PyTorch Lightning
PyTorch Lightning is a high-level framework built on top of PyTorch that removes boilerplate from distributed training. It handles device placement, gradient synchronization, and checkpointing automatically — letting you focus on the model rather than the training loop. On TIR, a Training Cluster node comes pre-configured so you can start training immediately.
Environment
Cluster Setup
- Pre-installed: CUDA, NCCL, PyTorch, and PyTorch Lightning are available in the TIR-provided image.
- Single-node: PyTorch Lightning deployments on TIR run across multiple GPUs on a single node.
Connect to the Node
ssh $hostname
Shared Storage
Use the shared directory for datasets, checkpoints, and logs so data persists after the deployment ends:
/mnt/shared
Training Guide
Step 1: Install Dependencies
The TIR-provided image includes PyTorch Lightning. To install manually in a custom environment:
pip install lightning
Step 2: Define a LightningModule
Create a LightningModule encapsulating your model, loss, optimizer, and training logic:
import torch
import torch.nn as nn
import lightning as L
class SimpleModel(L.LightningModule):
def __init__(self):
super().__init__()
self.layer = nn.Linear(10, 1)
self.criterion = nn.MSELoss()
def forward(self, x):
return self.layer(x)
def training_step(self, batch, batch_idx):
inputs, targets = batch
outputs = self(inputs)
loss = self.criterion(outputs, targets)
self.log("train_loss", loss, on_step=True, prog_bar=True)
return loss
def configure_optimizers(self):
return torch.optim.SGD(self.parameters(), lr=0.01)
Step 3: Configure the Trainer
Set strategy="ddp" and devices to the number of GPUs on your node:
from torch.utils.data import DataLoader, TensorDataset
# Dummy dataset
dataset = TensorDataset(torch.randn(256, 10), torch.randn(256, 1))
dataloader = DataLoader(dataset, batch_size=32)
model = SimpleModel()
trainer = L.Trainer(
accelerator="gpu",
devices=8, # Number of GPUs on the node
strategy="ddp",
num_nodes=1,
max_epochs=10,
default_root_dir="/mnt/shared/checkpoints",
)
trainer.fit(model, dataloader)
Step 4: Launch Training
python train.py
Lightning automatically uses all configured GPUs via torchrun internally when strategy="ddp" is set.
Data Management
Import Datasets
/mnt/shared/datasets
Save Checkpoints
Lightning saves checkpoints automatically to default_root_dir. To save manually:
trainer.save_checkpoint("/mnt/shared/checkpoints/model_final.ckpt")

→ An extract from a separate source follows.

Computed values

amorphous InGaZnO4 quenched at 3 K/ps, O atom (bonded to 2 Ga and 2 Zn; 3.95 Å from the defect) at interstitial H (charge -1; as H on metal; nearest metals Zn at 1.7 Å, Ga at 1.8 Å, Ga at 3.0 Å, Zn at 3.3 Å and Ga at 3.3 Å) | r²SCAN (remark: such values missed their lab check; a learned potential made the glass; usually not the lowest form at this charge; includes a lasting rearrangement of the glass) | oxygen-17 quadrupolar coupling C_Q: 4.48 MHz | quadrupolar asymmetry: 0.48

To resume from a checkpoint:
trainer.fit(model, dataloader, ckpt_path="/mnt/shared/checkpoints/model_final.ckpt")
Monitoring
TensorBoard
Lightning logs metrics to TensorBoard by default:
# On the worker node
tensorboard --logdir /mnt/shared/checkpoints/lightning_logs --port 6006
# On your local machine
ssh -L 6006:localhost:6006 $hostname
Weights & Biases
from lightning.pytorch.loggers import WandbLogger
logger = WandbLogger(project="lightning-training", save_dir="/mnt/shared/wandb")

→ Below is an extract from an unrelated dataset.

CaRuCoSi2 (space group I-4m2), neutral Co interstitial, 25-atom cell, from the pure elements by AM05 (remark: doubtful: it includes the strain energy of another functional's geometry) => E_form 1.44 eV
NbPd₉Al₂ (space group P4/mmm), v_Nb⁰ defect, 48-atom supercell, referenced to the pure elements by r2SCAN meta-GGA (remark: doubtful: the cells may differ in a second way, such as a distortion that only some of them made, so their differences needn't come from the stated change) => E_form 2.58 eV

trainer = L.Trainer(logger=logger, ...)
System Monitoring
nvidia-smi # GPU utilization
htop # CPU and memory
df -h # Disk usage
Troubleshooting
| Issue | Cause | Resolution |
|---|---|---|
| CUDA Out of Memory | Batch size too large for GPU memory | Reduce batch_size or enable precision="16-mixed" in Trainer |
| NCCL Initialization Error | Conflicting GPU processes | Kill orphaned processes: sudo fuser -v /dev/nvidia* |
| Disk Full | Checkpoints filling /mnt/shared | Delete old checkpoint files or adjust save_top_k in ModelCheckpoint |
| SSH Connection Failed | Port 22 not open in security group | Verify the attached security group allows inbound TCP on port 22 |
FAQ
Q: How do I enable mixed precision training?
Set precision="16-mixed" in the Trainer:
trainer = L.Trainer(accelerator="gpu", devices=8, precision="16-mixed")
Q: How do I use multiple GPUs on a single node?
Set devices=N where N is the number of available GPUs (e.g., devices=8), and strategy="ddp".
Q: Where are checkpoints and logs stored?
By default, under default_root_dir (set to /mnt/shared/checkpoints in the example above) inside a lightning_logs/ subdirectory.